Old family photos, 1950s fashion catalogs, and other paper ephemera are the building blocks from which illustrator Eda Akaltun constructs her detailed collages. Invoking a sense of nostalgia, her unique style has graced the pages of The Telegraph, Harvard Business Review, and, most recently, the BAFTA awards and invitations. Herman Miller has commissioned Akaltun to create a new poster to be unveiled at Then X Ten, an upcoming exhibition celebrating the power of the poster. Akaltun has been kind enough to give a sneak peek at her early concept.
Can you tell us a little about the poster you’re creating for Then X Ten?
I am working with the Eames Molded Plywood Chair and was inspired by its creators Charles and Ray Eames and their famous house. The Eameses were playful in their approach to design and created pieces that were meant to work in any environment: home, school, or in the office.
In my poster I’m illustrating four rooms, each depicting a different contexts for the chairs.
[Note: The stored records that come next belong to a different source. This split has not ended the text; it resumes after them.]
Sn 2.21 4.132 16.535
Sn 6.629 9.515 17.022
Hg 2.21 9.605 17.026
Te 6.629 12.241 17.596
Te 2.21 12.341 17.602
Te 0.018 4.759 18.127
Te 4.402 4.759 18.127
Sn 6.629 0.235 18.594
Hg 2.21 0.446 18.631
Te 0.029 15.353 18.728
Te 4.39 15.353 18.728
Cu 4.43 12.703 18.836
Cu 8.828 12.703 18.836
Te 2.21 8.015 19.333
Te 6.629 8.007 19.388
Cu 0.006 6.852 19.705
Cu 4.413 6.852 19.705
Cu 4.425 3.446 20.357
Cu 8.833 3.446 20.357
Te 6.629 2.226 20.577
Te 2.21 2.268 20.729
Cu 0.004 14.36 21.07
Cu 4.416 14.36 21.07
Te 4.428 11.71 21.193
Te 8.83 11.71 21.193
Sn 2.21 10.029 21.257
Hg 6.629 9.889 21.471
Te 0.024 5.543 21.9
Te 4.395 5.543 21.9
Te 6.629 14.611 22.292
Te 2.21 14.787 22.3
Hg 6.629 0.604 22.879
Sn 2.21 0.711 23.095
Sn 6.629 6.131 23.468
Hg 2.21 6.066 23.731
Te 2.21 8.979 23.859
Te 6.629 8.914 24.13
Cu 0.002 10.13 24.321
Cu 4.417 10.13 24.321
Te 4.453 1.122 24.66
Te 8.805 1.122 24.66
Hg 2.21 13.194 24.682
Cu 0.048 3.556 25.22
Cu 4.372 3.556 25.22
Sn 6.629 14.203 25.194
Te 4.58 12.212 25.67
Te 8.678 12.212 25.67
Te 6.629 4.612 25.756
Te 2.21 4.581 25.99

A (011) slab (16 Cu, 8 Hg, 8 Sn and 32 Te atoms), relaxed in r2SCAN+rVV10 with the first 24 atoms held:
64
Lattice="11.4125 0 0 0 15.1222 0 0 0 25.5475" pbc="T T F"
Cu 7.441 1.48 10.634
Cu 1.735 6.081 10.634
Te 1.224 8.637 11.27
Te 6.93 14.046 11.27
Te 1.055 1.076 11.478
Te 6.761 6.485 11.478
Hg 3.408 2.556 12.094
Hg 9.114 5.005 12.094
Cu 6.24 9.041 12.105
Cu 0.534 13.642 12.105
Te 8.594 2.316 12.731
Te 2.888 5.245 12.731
Te 8.525 9.877 12.816
Te 2.819 12.806 12.816
Cu 10.879 1.48 13.442
Cu 5.172 6.081 13.442
Hg 2.298 10.117 13.453
Hg 8.004 12.566 13.453
Te 4.651 8.637 14.07
Te 10.358 14.046 14.07
Te 4.482 1.076 14.277
Te 10.188 6.485 14.277
Cu 9.677 9.041 14.913
Cu 3.971 13.642 14.913
Te 1.531 1.585 7.2
Te 7.237 5.976 7.2
Te 9.768 8.943 8.151
Te 4.061 13.741 8.151
Hg 7.016 8.584 8.412
Hg 1.31 14.099 8.412
Cu 3.656 1.129 8.485
Te 8.816 1.535 8.477
Te 3.109 6.026 8.477
Cu 9.362 6.432 8.485
Sn 11.294 2.391 9.292
Sn 5.588 5.171 9.292
Cu 3.119 8.193 9.699
Cu 8.825 14.49 9.699
Te 5.216 2.432 9.908
Te 10.922 5.129 9.908
Te 5.061 9.764 9.949
Te 10.767 12.92 9.949
Sn 10.372 10.112 10.59
Sn 4.665 12.572 10.59
Sn 6.747 2.55 14.958
Sn 1.041 5.011 14.958
Te 0.645 2.203 15.598
Te 6.351 5.358 15.598
Te 0.49 9.993 15.639
Te 6.196 12.69 15.639
Cu 2.587 0.632 15.848
Cu 8.293 6.929 15.848
Sn 5.825 9.952 16.256
Sn 0.118 12.732 16.256
Hg 10.103 1.023 17.136
Hg 4.396 6.538 17.136
Cu 2.05 8.69 17.063
Te 8.303 9.096 17.07
Te 2.597 13.587 17.07
Cu 7.756 13.993 17.063
Te 7.351 1.382 17.396
Te 1.645 6.18 17.396
Te 4.175 9.146 18.348
Te 9.881 13.537 18.348

A (001) slab (16 Cu, 8 Hg, 8 Sn and 32 Te atoms), relaxed in r2SCAN+rVV10:
64
Lattice="8.8386 0 0 0 15.1222 0 0 0 27.0087" pbc="T T F"
Sn 6.629 2.684 6.816
Te 0.014 8.933 7.516
Te 4.405 8.933 7.516
Te 2.21 13.075 7.739
Te 6.629 12.826 7.812
Hg 2.21 2.507 8.071
Te 6.629 5.25 8.236
Cu 4.468 6.547 8.181
Cu 8.79 6.547 8.181
Te 2.21 5.375 8.259
Te 4.634 1.264 8.403
Te 8.624 1.264 8.403
Sn 6.629 10.171 8.628
Hg 2.21 10.474 8.571
Cu 4.432 13.713 8.717
Cu 8.825 13.713 8.717
Cu 0.005 1.386 10.982
Cu 4.415 1.386 10.982
Hg 6.629 4.874 10.989
Sn 2.21 5.044 11.068
Te 4.428 13.909 11.297
Te 8.83 13.909 11.297
Te 6.629 9.79 11.445
Te 2.21 9.913 11.423
Te 2.21 2.331 11.832
Te 6.629 2.23 11.901
Te 4.433 6.35 12.103
Te 8.825 6.35 12.103
Cu 0.034 8.974 12.33
Cu 4.385 8.974 12.33
Sn 2.21 12.556 12.308
Hg 6.629 12.424 12.35
Sn 6.629 2.567 14.701
Hg 2.21 2.698 14.658
Cu 4.453 6.148 14.678
Cu 8.805 6.148 14.678
Te 0.014 8.772 14.905
Te 4.405 8.772 14.905
Te 2.21 12.892 15.108
Te 6.629 12.791 15.177
Te 6.629 5.21 15.586
Te 2.21 5.332 15.563
Te 0.009 1.213 15.712
Te 4.41 1.213 15.712
Sn 6.629 10.078 15.941
Hg 2.21 10.248 16.02
Cu 4.424 13.736 16.026
Cu 8.834 13.736 16.026
Cu 0.013 1.409 18.291
Cu 4.406 1.409 18.291
Hg 6.629 4.648 18.438
Sn 2.21 4.952 18.381
Te 0.215 13.858 18.605
Te 4.205 13.858 18.605
Te 6.629 9.747 18.749
Cu 0.049 8.575 18.828
Cu 4.371 8.575 18.828
Te 2.21 9.873 18.773
Hg 6.629 12.615 18.938
Te 2.21 2.296 19.196
Te 6.629 2.047 19.27
Te 4.434 6.189 19.493
Te 8.824 6.189 19.493
Sn 2.21 12.439 20.193

A (001) slab (24 Cu, 12 Hg, 12 Sn and 48 Te atoms), relaxed in r2SCAN+rVV10:
96
Lattice="8.8386 0 0 0 15.1222 0 0 0 34.2284" pbc="T T F"
Sn 6.629 2.674 6.758
Te 0.019 8.942 7.515
Te 4.4 8.942 7.515
Te 2.21 13.08 7.72
Te 6.629 12.83 7.808
Hg 2.21 2.501 7.997
Cu 4.465 6.545 8.138
Cu 8.793 6.545 8.138
Te 6.629 5.253 8.156
Te 2.21 5.37 8.189
Te 4.631 1.26 8.346
Te 8.626 1.26 8.346
Sn 6.629 10.175 8.619
Hg 2.21 10.486 8.571
Cu 4.428 13.711 8.713
Cu 8.83 13.711 8.713
Cu 0.002 1.401 10.922
Cu 4.418 1.401 10.922
Hg 6.629 4.95 10.918
Sn 2.21 5.074 10.997
Te 4.432 13.935 11.29
Te 8.826 13.935 11.29
Te 6.629 9.813 11.438
Te 2.21 9.953 11.433
Te 6.629 2.286 11.809
Te 2.21 2.356 11.755
Te 4.422 6.402 12.032
Te 8.835 6.402 12.032
Cu 0.032 9.028 12.35
Cu 4.387 9.028 12.35
Hg 6.629 12.443 12.348
Sn 2.21 12.595 12.307
Sn 6.629 2.543 14.602
Hg 2.21 2.64 14.578
Cu 4.433 6.17 14.596
Cu 8.825 6.17 14.596
Te 0.001 8.785 14.918
Te 4.418 8.785 14.918
Te 2.21 12.888 15.12
Te 6.629 12.774 15.163
Te 6.629 5.22 15.43
Te 2.21 5.307 15.45
Te 4.425 1.194 15.638
Te 8.833 1.194 15.638
Sn 6.629 10.099 15.977
Hg 2.21 10.23 15.997
Cu 4.434 13.697 16.028
Cu 8.824 13.697 16.028
Cu 0.015 1.425 18.2
Cu 4.405 1.425 18.2
Hg 6.629 4.892 18.231
Sn 2.21 5.023 18.252
Te 0.006 13.928 18.59
Te 4.414 13.928 18.59
Te 6.629 9.815 18.779
Te 2.21 9.902 18.799
Te 6.629 2.234 19.108
Te 2.21 2.348 19.065
Te 4.42 6.338 19.31
Te 8.838 6.338 19.31
Cu 0.014 8.953 19.632
Cu 4.406 8.953 19.632
Sn 2.21 12.579 19.627
Hg 6.629 12.482 19.65
Sn 6.629 2.528 21.921
Hg 2.21 2.68 21.88
Cu 4.452 6.094 21.879
Cu 8.806 6.094 21.879
Te 0.003 8.72 22.196
Te 4.416 8.72 22.196
Te 2.21 12.837 22.42
Te 6.629 12.766 22.473
Te 6.629 5.169 22.796
Te 2.21 5.309 22.79
Te 0.013 1.188 22.938
Te 4.406 1.188 22.938
Sn 6.629 10.049 23.231
Hg 2.21 10.172 23.31
Cu 4.421 13.721 23.306
Cu 8.837 13.721 23.306
Cu 0.009 1.411 25.516
Cu 4.41 1.411 25.516
Sn 2.21 4.947 25.61
Hg 6.629 4.636 25.657
Te 0.212 13.862 25.883
Te 4.207 13.862 25.883
Te 6.629 9.752 26.04
Cu 0.045 8.577 26.091
Cu 4.374 8.577 26.091
Te 2.21 9.869 26.072
Hg 6.629 12.621 26.231
Te 2.21 2.292 26.421
Te 6.629 2.043 26.509
Te 4.439 6.18 26.713
Te 8.819 6.18 26.713
Sn 2.21 12.449 27.471

A (112) slab (32 Cu, 16 Hg, 16 Sn and 64 Te atoms), relaxed in r2SCAN+rVV10 with the first 46 atoms held:
128
Lattice="17.5158 0 0 -8.5958 16.8831 0 0 0 27.5529" pbc="T T F"
Cu 10.193 13.479 11.609
Hg -3.159 13.634 11.616
Cu 12.261 0.857 11.695
Te 7.989 14.999 11.793
Te -5.481 15.212 11.779
Te 3.362 15.23 11.934
Te -0.766 15.118 12.033
Te 14.146 5.575 12.257
Te 10.018 5.464 12.356
Te 1.346 5.481 12.51
Te 5.391 5.695 12.497
Cu 9.715 2.954 12.595
Hg 5.552 2.861 12.719
Hg -0.976 7.06 12.674
Cu 3.187 7.215 12.68
Cu 7.973 10.045 13.234
Sn 5.688 14.327 13.203
Sn 12.215 10.148 13.292
Cu 1.445 14.306 13.319
Te 5.762 11.555 13.422
Te 9.89 11.702 13.398
Te 1.046 11.81 13.51
Te -2.999 11.665 13.666
Te 11.919 2.131 13.887
Te 7.874 1.986 14.043
Te 3.158 2.241 14.131
Te -0.97 2.094 14.155
Cu -1.121 16.373 14.234
Sn 14.22 3.648 14.261
Cu 0.947 3.751 14.319
Sn -5.363 16.352 14.35
Hg 3.368 10.935 14.834
Cu 5.733 6.581 14.873
Hg 9.896 6.736 14.879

Charles and Ray will be characters interacting in the spaces. I want the image to be as playful as they were.
You have a unique style, how did it come about?
When I was at Central Saint Martins, the pace of projects was so fast that I began using collage to express myself quickly. While there I also became interested in all forms of printmaking. I ended up merging these techniques and over time the style I work in today began to develop.
What are some of the tools you use?
I have a large collection of old photos, magazines, fabrics, catalogs, and general ephemera, mostly from the 1950s. I also kept prints I made during university and use them as textures in my collages. All of these help me build layers, textures, and colors in my digital work
How has technology changed your art form?
Despite making collages for a living, I’m not good with scissors. So having a Wacom tablet and Photoshop to edit my material is indispensable.
How much of your work is influenced by the past?
A lot, not only in terms of the materials I use, but I also draw inspiration from film, design, and fashion from bygone eras.
What advice would you give to aspiring art makers?
Just because our work is enjoyable, doesn’t mean it’s any easier than other professions. Many of my colleagues are extremely hard working people, so anyone planning to pursue a career in the arts field must have a strong work ethic and a thick skin!